Perhaps Francis sees these issues not as cause, but as effect. Perhaps Francis sees the breakdown as beginning in other areas and these latter issues are the final manifestation of a spiritual rot that has been progressing below the surface for quite some time. How can one know, or be sure? Is Francis a closet heretic and apostate, as some fear, or maverick pastor who is resorting to the audacious in order to snap people out of their torpor? How can one know?
In pursuit of this answer, and also in attending to several family matters (mostly good stuff), I have taken a self-imposed break from blogging, from the need to report, to comment, to publish with great regularity. The sabbatical has been both productive and refreshing. It has also confirmed for me some concerns regarding Francis. So, here it is.
I said this a year ago, and it is as true now, as it was then:
He. Is. Peter.
That’s who I say Francis is. He is the Vicar of Christ on Earth, and that dread reality ought to make people pause before they publish news articles that call his character, morality, and motives into question. The thought that a deadline for publication should trump waiting for a reply from the Vatican spokesman where the reputation of the pope hangs in the balance suggests that perhaps we have crossed a line over here in the right wing. It suggests that we have established ourselves as a shadow College of Cardinals, advising our pope in print and tearing into him when he dares to march to his own drum.

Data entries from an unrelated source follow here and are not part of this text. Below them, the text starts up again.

Neural-network predictions for materials that may not exist

[ML-r²SCAN with HSE06's shift] amorphous 34.2Na2O–22.5Al2O3–33.3SiO2–10La2O3 (mol%) (remark: a learned potential made the glass; this method failed a lab check): estimated Tauc gap = 5.61 eV
[ML-r²SCAN with HSE06's shift] amorphous 33.1Ta2O5–28.2La2O3–38.7TiO2 (mol%) (remark: a learned potential made the glass; this method failed a lab check): estimated Tauc gap = 4.57 eV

Neural-network predictions for real and hypothetical materials (not first-principles results):

As2O5 (P-3c1, #165); ML-r2SCAN+rVV10; estimated direct gap Eg^dir 2.23 eV
MgTiCrMo6O16 (P1); ML-r2SCAN; estimated direct gap Eg^dir 0.72 eV
Rb3Pr2CdAu3I20 (R-3m, #166); ML-HSE06 (remark: 4f levels left out); estimated direct gap Eg^dir 1.42 eV
BaMgAl4O8 (P6_3/mcm, #193); ML-HSE06; estimated direct gap Eg^dir 6.31 eV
SmBiO3(2-12) slab (P-1), from the bulk band edges
functional: ML-DFT (r2SCAN)
remark: 4f levels left out
ionization energy: 5.33 eV

Ge-La-O-N glass (cation ratio Ge:La = 81:19, N/(N+O) = 0.22)
functional: ML-DFT (r2SCAN)
remark: a learned potential made the glass
formation energy: -2.00 eV/atom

| formula | symmetry | method | energy separation to the next valence band of the same spin [eV] |
|---|---|---|---|
| NaCsU2S5 | I4/mcm | ML-r2SCAN | 0.006 |
| monoclinic F2OOs | P21/c | ML-r2SCAN | 0.001 |
| rhombohedral F3NiRb | R-3m | ML-r2SCAN+U | 0.000 |
| tetragonal O4RuW | P-421c | ML-r2SCAN+U | 0.013 |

formula; space group; system; method; remark; result
Ba6B4S3O9; C2/m; -; ML-r²SCAN+rVV10; -; ΔEf -2.85 eV atom⁻¹
Cd2ZnBr6; P-31m; -; ML-r²SCAN; -; electron effective mass m* 0.31 m₀
PbTiO3/LaGaO3, (001) orientation, at the in-plane lattice constant of Sr0.5Pb0.5Ti0.75Ge0.25O3; -; -; an ML model of a dielectric-dependent hybrid+SOC; this method failed a lab check; conduction-band offset (LaGaO3 minus PbTiO3) 2.15 eV
Pnma Ru4Si3(001) on I4/mmm Pt2Si(101); -; -; ML-r²SCAN+rVV10; this method failed a lab check; ideal work of separation 3.17 J/m²
a-Te0.6Ta0.4O2.2; -; -; ML-r²SCAN with HSE06's shift; "a learned potential made the glass; this method failed a lab check"; predicted optical band gap Eg from the Tauc plot 3.81 eV
1L-phosphorene contacted by ZrSiSe; -; -; ML-r²SCAN+rVV10 with HSE06 band edges; this method failed a lab check; electron barrier height 0.95 eV
Sn3MoIr2O9; Cmme; -; ML-r²SCAN+rVV10; -; predicted band-gap energy 0.00 eV
CaBi2ZrSe6; C2/c; -; ML-r²SCAN; -; ΔEf -1.10 eV atom⁻¹
film of PdCoO2(0001) on BeS(110), fit 2; -; -; ML-r²SCAN+rVV10 with HSE06 band edges; this method failed a lab check; electron barrier height 1.77 eV
a-Al0.32Ga0.21Se0.47; -; -; an ML model of a learned potential; -; density ρ 3.94 g/cm³
film of triclinic HfZrO4(001) [baddeleyite (001)] on Ti5Si3(0001); -; -; ML-r²SCAN+rVV10; this method failed a lab check; ideal work of separation 2.55 J/m²
TiFe; Pnma; neutral Ti vacancy, Ti-rich; ML-r²SCAN; -; E_form 2.97 eV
Estimates, from a fitted model

# ML-estimated Debye temperature [kelvins]; ML-estimated enthalpy of formation [eV/atom]; ML-estimated total thermal conductivity [W/(m K)]; ML-estimated bulk modulus [GPa]
EuV6Sn6 = 360 -0.27 3.16 107
NbTaSnCoZr = 310 -0.38 5.9 165
SrAs3 = 230 -0.63 1.19 41.4
LaLi2 = 200 -0.02 13.1 20.8
NbMnCo2 = 380 -0.20 32.0 200
YSi2Rh3 = 470 -1.1 24.9 185
VNiRuSi [No. 216] = 350 -0.47 6.9 219
Sr2Mn2BeP2O2 = 340 -1.8 2.93 73
Si7B3 = 740 0.00 34.4 133
NdNi2B2S = 440 -0.8 16.7 149
BReSi = 620 -0.41 40.9 292
Pb1.36Bi0.64Pd = 150 -0.26 14.8 70
YbFe4Si2 = 380 -0.43 8.2 143
Ba0.93Sr0.07Pb3 = 130 -0.47 8.5 33.7
La4ReSi3 [No. 140] = 240 -0.71 1.75 71
Cr2SN = 490 -0.71 7.7 143
Na2Si2Ca3S8 = 320 -1.7 1.59 39.3
Zr2Ni0.61Fe0.39 = 230 -0.30 7.2 103
ordered Ba0.75Ca2.25Ge2O5 = 350 -2.5 1.94 70
Mn1.96Zn0.7Rh5B2 = 370 -0.45 17.1 211
YFe3Au9 = 200 -0.16 16.0 145
Ba0.92Ni4Sb8.2Sn3.8 = 260 -0.32 14.3 79
ZrPdAl = 320 -0.8 12.6 143
P0.23IrS0.77 = 270 -0.38 15.4 181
Estimates, from a fitted model

For each compound: ML-estimated hardness [gigapascals]; ML-estimated Debye temperature Θ_D [K]
Dy₀.₇Sr₀.₃ = 0.67 148
Mg₃S₂ = 2.28 451
silver(I) phosphide = 1.87 203
Ca2Dy6Zn2Cd3Si8 = 5.6 344
N₆TeO₁₂ = 1.34 215
Mn5N2 = 9.2 482
Nb₂GeO₇ = 8.5 455
Ge₃NiCo₂ = 6.3 390
Al1.02Fe0.1668Mo0.6672Cu0.146 = 7.1 523
CrPtNi = 2.90 376
ErRh₂Ga₂ = 4.65 246
CaNi₂Sn₂ (I4/mmm) = 3.57 242
CoFeSnPd = 3.35 282
Y₂Pd₂Se₇ = 2.71 226
Ga17Pt10 = 5.7 249
NdAsS = 3.28 323
MgP₂Zn₂ = 3.65 388
V₁₇As₃₁ = 6.5 494
ScRh₃B₀.₄₆C₀.₅₄ = 8.0 398
V3C = 11.9 592
SrRh₂O₄ = 9.9 419
Mg₂YbAs₂ = 5.2 309
LiTlS₀.₀₅O₀.₉₅ = 1.36 172
Ba0.06Sr0.94CO3 = 2.77 400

If our Jesuit, hand-kissing, iconoclastic pope has aroused our ire, perhaps it is because he is shattering our icons of ourselves. Perhaps this pope sees that abortion and homosexuality are rooted in other serious ills that need also to be addressed, and that attacking root causes clears up a great deal of downstream issues like homosexuality and abortion.

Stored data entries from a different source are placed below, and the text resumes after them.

ML-r2SCAN+rVV10 gives the (110) surface of AlS2 (P4/nmm) a workfunction of 5.52 eV.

BaZr4(PO4)6 (R-3), Al on Zr's site
functional: ML-hybrid DFT (HSE06)
remark: further charges may be stable
acceptor ionization energy (1−/0): 0.85 eV

BaMg2As2 (0001)/SrNb2O6 (101) heterostructure
functional: ML-r2SCAN+rVV10 with HSE06 band edges
E_v(BaMg2As2) - E_v(SrNb2O6): 3.78 eV

amorphous Ge9Te10S3Se78
functional: ML-DFT (r2SCAN)
remark: a learned potential made the glass
dielectric constant κ (static): 10.2

Ba3Ge2SiSr3 (Pnma, orthorhombic)
functional: ML-HSE06+D3
predicted band-gap energy: 0.48 eV

Zr5Si3/Ge (110) interface
functional: ML-r2SCAN with HSE06 band edges
remark: this method failed a lab check
n-type barrier height: 0.52 eV

ThFeSi (I41md), (100) surface
functional: ML-DFT (r2SCAN)
surface energy γ: 1.49 J m-2

Zr2Pd on c-BN(001)
functional: ML-DFT (r2SCAN)
energy per unit interface area: 2.42 J m-2

AgMg2InS4 (I-42m), P on S's site
functional: ML-hybrid DFT (HSE06)
remark: further charges may be stable
acceptor ionization energy (1−/0): 1.41 eV

Ba7CdAl12O24Se2 (R3m), (21-31) surface
functional: ML-DFT (r2SCAN)
surface energy γ: 1.20 J m-2

Pt3Tl on a SiO2 substrate
functional: ML-DFT (r2SCAN)
remark: a learned potential made the glass; this method failed a lab check
gate electrode EWF: 4.31 eV

Ca2MgZn (Fm-3m)
functional: ML-DFT (r2SCAN)
plasma frequency: 5.46 eV

Fm-3m TbAs(100) on P42/ncm AuBr(001), fit 2
functional: ML-r2SCAN+rVV10 with HSE06 band edges
remark: this method failed a lab check; 4f levels left out
n-type barrier height: 0.80 eV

# Properties predicted by machine learning for real and hypothetical materials (not first-principles results)

| crystal | method | remark | electron barrier [eV] |
|---|---|---|---|
| Cu(100) (Fm3̄m)/InN(0001)A (P6₃mc) | ML-r²SCAN+rVV10 with HSE06 band edges | this method failed a lab check | -0.4 |
| Hf₃Al₃C₅(0001) (P6₃/mmc)/BeTe(110) (F4̄3m) | ML-r²SCAN+rVV10 with HSE06 band edges | this method failed a lab check | 1.3 |
| P4/mbm Hf3Ge2(100) on Pmc21 AlInN2(010) [wurtzite (10-10)], fit 2 | ML-r²SCAN+rVV10 with HSE06 band edges | this method failed a lab check | 0.4 |
| Hf(0001) (P6₃/mmc)/Hf₂N₂S(011̄1) (P3̄m1) | ML-r²SCAN+rVV10 with HSE06 band edges | this method failed a lab check | 0.0 |
| Pb(100) (Fm3̄m)/CaPtF₆(011̄2) (R3̄) | ML-r²SCAN+rVV10 with HSE06 band edges | this method failed a lab check | 1.0 |
| Pmmn Cu3Sn(100) on I-42d CuGaS2(110) | ML-r²SCAN+rVV10 with HSE06 band edges | this method failed a lab check | 1.1 |
| La(0001) (P6₃/mmc)/Ba₂TiSi₂O₈(110) (P4bm) | ML-r²SCAN+rVV10 with HSE06 band edges | this method failed a lab check | 0.9 |
| Hf₅Ge₃(101̄0) (P6₃/mcm)/CaZn₂P₂(101̄1) (P3̄m1) | ML-r²SCAN+rVV10 with HSE06 band edges | this method failed a lab check | 0.5 |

AsGa2K [R-3m, rhombohedral]
functional: ML-r²SCAN+rVV10
density: 4.3 g/cm³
Compound; Space group; System; Method; Remark; Result
tetragonal Na2MnIn4SiS7; I-4; -; ML-DFT-HSE06; -; ΔE_f -0.79 eV per atom
amorphous Al0.7Y0.3O1.09N0.27 on 4H-SiC; -; -; ML-r2SCAN with hybrid band edges; "a learned potential made the glass; this method failed a lab check"; conduction-edge offset (Al0.7Y0.3O1.09N0.27 relative to 4H-SiC) 0.59 eV
tetragonal BaZnAsF; P4/nmm; zinc-site aluminum; ML-DFT-HSE06; further charges may be stable; (+1/0) level relative to the valence band maximum 1.06 eV
amorphous B63Al37 oxide; -; -; ML-r2SCAN with HSE06's shift; "a learned potential made the glass; this method failed a lab check"; estimated Tauc bandgap E_g 7.05 eV
HgYO2(O2); P21/m; -; ML-DFT-r2SCAN; -; shear elastic modulus 27.5 GPa
Na3Ti10NiAs7; I4mm; (110) surface; ML-DFT-r2SCAN; -; ΔE_ads(OH) at the r²SCAN level -2.30 eV
CuInS2(110)/K2Pt(110) junction, fit 2; -; -; ML-r2SCAN+rVV10 with HSE06 band edges; -; valence band step from K2Pt to CuInS2 0.12 eV
ScPt(110)/La2O2S(0001); -; -; ML-r2SCAN+rVV10 with HSE06 band edges; this method failed a lab check; n-type barrier height 0.91 eV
{"formula": "potassium zirconium telluride (K2ZrTe3)", "sg": "C2/m", "xc": "ML-r2SCAN shifted to the HSE06 gap", "V-number": 5.48}
{"formula": "FrVO(SO4)2", "sg": "P212121", "xc": "ML-r2SCAN shifted to the HSE06 gap", "V-number": 12.7}
{"formula": "lithium calcium iron oxide (LiCa3FeO6)", "sg": "R-3c", "xc": "ML-r2SCAN shifted to the HSE06 gap", "V-number": 6.7}
{"formula": "CoTiTeO6", "sg": "P-31c", "xc": "ML-r2SCAN+U shifted to the HSE06 gap", "V-number": 20.6}
{"formula": "SnAlF5", "sg": "P212121", "xc": "ML-r2SCAN+U shifted to the HSE06 gap", "V-number": 36.9}
{"formula": "magnesium mercury iodide (MgHgI4)", "sg": "R-3m", "xc": "ML-r2SCAN+U+rVV10 shifted to the HSE06 gap", "V-number": 11.2}
{"formula": "LaHBr2", "sg": "P63/mmc", "xc": "ML-r2SCAN shifted to the HSE06 gap + SOC", "V-number": 25.3}
{"formula": "cadmium nickel chloride (CdNi3Cl8)", "sg": "R-3m", "xc": "ML-r2SCAN+rVV10 shifted to the HSE06 gap", "V-number": 33.3}
{"formula": "cesium rubidium gallium bromide (CsRbGa2Br8)", "sg": "R-3", "xc": "ML-r2SCAN+rVV10 shifted to the HSE06 gap", "V-number": 32.0}
{"formula": "C15H12Cl2O", "sg": "P-1", "xc": "ML-r2SCAN+rVV10 shifted to the HSE06 gap", "V-number": 16.2}
{"formula": "Zn3H16C9N20", "sg": "P21/c", "xc": "ML-r2SCAN shifted to the HSE06 gap + SOC", "V-number": 38.5}
{"formula": "K2BeSi4O10", "sg": "P21/c", "xc": "ML-r2SCAN shifted to the HSE06 gap", "V-number": 82}
{"formula": "thallium gallium oxide (TlGa3O6)", "sg": "Pbcn", "xc": "ML-r2SCAN+U shifted to the HSE06 gap", "V-number": 17.5}
{"formula": "lanthanum cobalt oxide (La3CoO6)", "sg": "Cmc21", "xc": "ML-r2SCAN+U shifted to the HSE06 gap", "V-number": 23.4}
{"formula": "AgSeBr7", "sg": "P1", "xc": "ML-r2SCAN+U+rVV10 shifted to the HSE06 gap", "V-number": 4.52}
{"formula": "C5H4BrClMnN", "sg": "P21/c", "xc": "ML-r2SCAN+rVV10 shifted to the HSE06 gap", "V-number": 30.6}
{"formula": "Sr2Zn4H14C4S7", "sg": "Pna21", "xc": "ML-r2SCAN+rVV10 shifted to the HSE06 gap", "V-number": 27.4}
{"formula": "BaSr3Li4F12", "sg": "Cmcm", "xc": "ML-r2SCAN shifted to the HSE06 gap", "V-number": 107}
{"formula": "AuGeF6", "sg": "P-1", "xc": "ML-r2SCAN shifted to the HSE06 gap", "V-number": 30.9}
{"formula": "SrCuVO4(OH)", "sg": "P212121", "xc": "ML-r2SCAN+U shifted to the HSE06 gap", "V-number": 28.6}
{"formula": "C14H6Br2S4", "sg": "P21/c", "xc": "ML-r2SCAN+rVV10 shifted to the HSE06 gap", "V-number": 8.3}
{"formula": "Ba2TeRu6O12", "sg": "R-3", "xc": "ML-r2SCAN+U shifted to the HSE06 gap", "V-number": 7.6}
{"formula": "LaLi(SO4)2", "sg": "P-3m1", "xc": "ML-r2SCAN shifted to the HSE06 gap", "V-number": 69}
{"formula": "beryllium manganese oxide (Be4MnO5)", "sg": "R3m", "xc": "ML-r2SCAN+U shifted to the HSE06 gap", "V-number": 42.2}
{"formula": "Mg2SeF2", "sg": "P-4n2", "xc": "ML-r2SCAN shifted to the HSE06 gap", "V-number": 23.6}
{"formula": "lithium gallium molybdenum oxide (LiGaMo2O8)", "sg": "C2/c", "xc": "ML-r2SCAN shifted to the HSE06 gap", "V-number": 22.3}
{"formula": "Rb8V4FeCo2PtO20", "sg": "P1", "xc": "ML-r2SCAN+U shifted to the HSE06 gap", "V-number": 18.5}
{"formula": "KLuMo2O8", "sg": "C2/c", "xc": "ML-r2SCAN shifted to the HSE06 gap", "V-number": 26.6}
{"formula": "sodium hafnium sulfide (Na2HfS3)", "sg": "C2/m", "xc": "ML-r2SCAN shifted to the HSE06 gap", "V-number": 11.4}
{"formula": "K3MnCl5", "sg": "I4/mcm", "xc": "ML-r2SCAN+U+rVV10 shifted to the HSE06 gap", "V-number": 44.4}
{"formula": "potassium samarium sulfide (KSmS2)", "sg": "R-3m", "xc": "ML-r2SCAN+rVV10 shifted to the HSE06 gap", "V-number": 14.7}
{"formula": "Li3Mo(SO4)2", "sg": "P-3m1", "xc": "ML-r2SCAN+U shifted to the HSE06 gap", "V-number": 40.5}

Perhaps Jorge Bergolio brings with him to the Chair of Peter a perspective that we in the Northern Hemisphere simply do not grasp. The very people whom he grew up with, cherished and valued, ministered to in their poverty are largely our illegal aliens in the United States- a people resented here, even despised. So, when Bergolio/Francis speaks of the need to make these people a priority, and not speak all the time of abortion and homosexuality, he speaks from a perspective that runs up hard against the conservative, Republican/ Tea Party politics that animate so many of us in the pro-life movement and the orthodox wing of the church. It is difficult to separate the integration of our politics and faith, especially when the two dovetail so nicely on the life issues.
Still, Francis is calling us to espouse some of that espoused by our political opponents here in North America, and that means breaking the mold and entering the dangerous waters of consensus politics, of becoming odd bedfellows with the political lepers of the left.
Francis sees where the disintegration, the alienation takes place. It’s in the heart. That is most evident in those who castigated him for concelebrating with a brother priest who was never disciplined by Popes John Paul II or Benedict, and neither by Cardinals Ratzinger or Burke when they headed the Congregation for the Doctrine of the Faith. I suspect that all of these very “imprudent” actions on Francis’ part are reaching many homosexuals and lesbians at the core of their woundedness, and suggesting to them that they are not the lepers in the church that secular media have suggested that they are. What comes of this revolutionary pastoral approach remains to be seen.
Until then, Francis IS Peter. His choice was inspired by the Holy Spirit, and he is in need of our prayers. Moreso, we need to pray for ourselves, for the gifts of wisdom and courage, vision and strength, and above all, humility.
It is therefore essential to understand where the Pope is coming from and the way in which we fail to understand where he has come from in a most profound way, because we do not come from their and we, by and large, have not experienced it. If Pope Francis has experienced the transformative power of the Gospel working on those suffering in grinding poverty where 28% of the world's Catholics now reside.

From the beginning of this papacy, Fr. Kevin has said to me that the Popes challenge us, they cause us to rethink our comfortable positions and awake anew to Christ's call to conversion and penance.Pope Francis is challenging many of us, as Nadal puts it; "he is shattering our icons of ourselves."